Vonnie Hughes Regency Victorian contemporary romantic suspense Author

Great Books I’ve Read

I would recommend the following non-fiction as useful reference tools:

  • Forensics For Dummies by D.P. Lyle, M.D. Lyle is a writer and lecturer in forensics. I attended one of his online courses and learned a lot – all those finicky little facts that trip up writers. His Forensic for Dummies is the easy way to dip your toe into the field of forensics.
  • The History of Underclothes by C. Willett & P. Cunnington. A useful reference guide for writers and also an interesting read. Self-explanatory.
  • Princesses, The Six Daughters of George III by Flora Fraser. Very in-depth reading, not suitable for a light skim. The research is formidable.
  • No Place for Ladies by Helen Rappaport. This is about women in the Crimean War – all sorts of women from titled women to nurses.
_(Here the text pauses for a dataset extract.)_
Simulation summary

Formula, System, Method, Remark, Result
a-InGaZnO4, "H atom (neighbours Zn at 1.80 Å (which has 4 O); nearest O at 2.31 and 2.42 Å) with the most spin in its sphere at interstitial H (charge 0; as H on metal; nearest metals Zn at 1.8 Å, Ga at 2.5 Å, Ga at 2.6 Å, Ga at 2.8 Å and Zn at 2.9 Å)", HSE06 on r²SCAN geometries, a learned potential made the glass; the structure isn't a minimum in HSE06; this form is never the stable one in HSE06, net s spin on the atom (in its PAW sphere) 0.295 electrons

Very readable.
  • Bonnie Prince Charlie by Susan Maclean Kybett. This book, chockful of research and valuable facts, unfortunately suffers from a lack of pictures to break up the text. But it is certainly the definitive biography of Bonnie Prince Charlie.

 

I can recommend the following fiction as great reads:

  • Death in the Stocks by Georgette Heyer. There is rabid attention given to Heyer’s Regency romances, but not so much attention paid to her detective fiction which is amusing, erudite and very redolent of the times in which she lived, similar to Ngaio Marsh. 
  • Live to Tell by Lisa Gardner. One of my favourite authors. In this book there is a woman whose son regularly tells her he’s going to kill her. She is endeavouring to handle his mental issues on her own when all hell breaks loose.
  • No More Dying Then by Ruth Rendell. An oldie but a goodie. An Inspector Wexford mystery. No need to say more. 
  • The Dickens with Love by Josh Lanyon. This is an e-book, M/M. I hadn’t read a lot of male/male sex before this one but Lanyon is such an erudite, accomplished writer it has set me on the trail for more of the same.
  • The Killing Place by Tess Gerritsen. I had read only a couple of Tess’s books before listening to her lecture at the New Zealand Romance Writers’ annual conference in August 2011. She was such a great speaker I promptly bought a couple of her books. The Killing Place could refer to a couple of places in the book, but most particularly to an underground cavern where a group of followers of a charismatic guru were buried some years ago.